Cuttin’ Up: How Early Jazz Got America’s Ear.
By Court Carney.

Lawrence: University Press of Kansas, November 2009. Cloth: ISBN 978-0700616756, $34.95. 219 pages.

Review by Reba Wissner, Brandeis University

While much ink has been spent on the role of jazz in America, its broad cultural and societal influences within cities other than New York, Chicago, and New Orleans has not received such extensive treatment. Court Carney’s new book, Cuttin’ Up: How Early Jazz Got America’s Ear, has ventured beyond existing work in the field of jazz studies. Carney’s study synthesizes and reconciles the basic information about the origins and cultural implications of jazz in a clear and convenient manner. The book spans the 1890s to 1930s, combining both musical and historical analysis in order for the reader to gain a greater understanding of the larger cultural and social issues that contributed to the birth of the genre. The primary objective of the study is to “establish an emphasis on the shifts in American culture as well as the process of diffusion” (7), and it does so by discussing the broader cultural aspects of the dissemination and acceptance of jazz in the United States during the latter part of the nineteenth century and early decades of the twentieth. He does so by diving the book into three parts and further dissecting it into six chapters. The essential details in each chapter are supplemented by focusing on a particular jazz musician within that geographic area during that time. Part 1: Creation, consists of Chapters 1 and 2; Part 2: Dispersion, consists of Chapters 3, 4, and 5; and Part 3: Acceptance, consists of Chapter 6 and the Conclusion. The book also contains an index of all the songs written during the time span that the book covers. Part 1 discusses the origins of jazz from ragtime and the blues and its earliest versions within New Orleans. Part 2 is dedicated to the way in which jazz was disseminated in Chicago, New York, and Los Angeles. Changes in society led to corresponding changes in taste, and these changes are an important key to establishing a greater understanding of the dissemination and acceptance of this new musical genre. Part 3 examines jazz as the new American music, concluding with the contributions of Benny Goodman.

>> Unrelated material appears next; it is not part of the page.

First-principles data

Crystal & Symmetry & Case & Theory & Remark & Surface energy [J/m2] \\
\hline
AgGaO2 & Pna21 & (100) surface, 13.6 Å film & SCAN+rVV10 & doubtful: it includes the strain energy of another functional's geometry & 1.13 \\
intermetallic Hf2Pt3 & I4/mmm & (0 0 1) slab, 7.3 Å film & N12 & doubtful: it includes the strain energy of another functional's geometry & 2.15 \\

The greatest strength of this study is that it is based on a much more thorough discussion of the cultural implications of jazz in various cities than has previously appeared in print. Carney’s writing style is clear, succinct, and accessible and avoids the use of jargon, making the book easy to read for both the expert musician and the layman without seeming simplified. My one main criticism of the book is that at times, Carney seems to do what he says in the introduction he does not plan to do: to “retell the totality of the early jazz narrative” (4). In some instances, especially in the early chapters, it seems as if he is attempting to reinvent the wheel and writing a jazz history textbook rather than composing a cultural history.

This book is a fascinating study of jazz in its earliest forms and how the music, contemporary culture, and society were intertwined. The information presented in Carney’s book asks new questions and reinforces the need for a more holistic approach to the study of early jazz than has so far been the case. Such a vast amount of information is provided in this book that it is impossible to do it justice in such a brief review. For any scholar undertaking research in jazz and early American music, this book is an invaluable source of information. Carney’s study brings a new perspective to musicological and cultural studies and deserves a central place on the map of jazz studies and studies of early American music.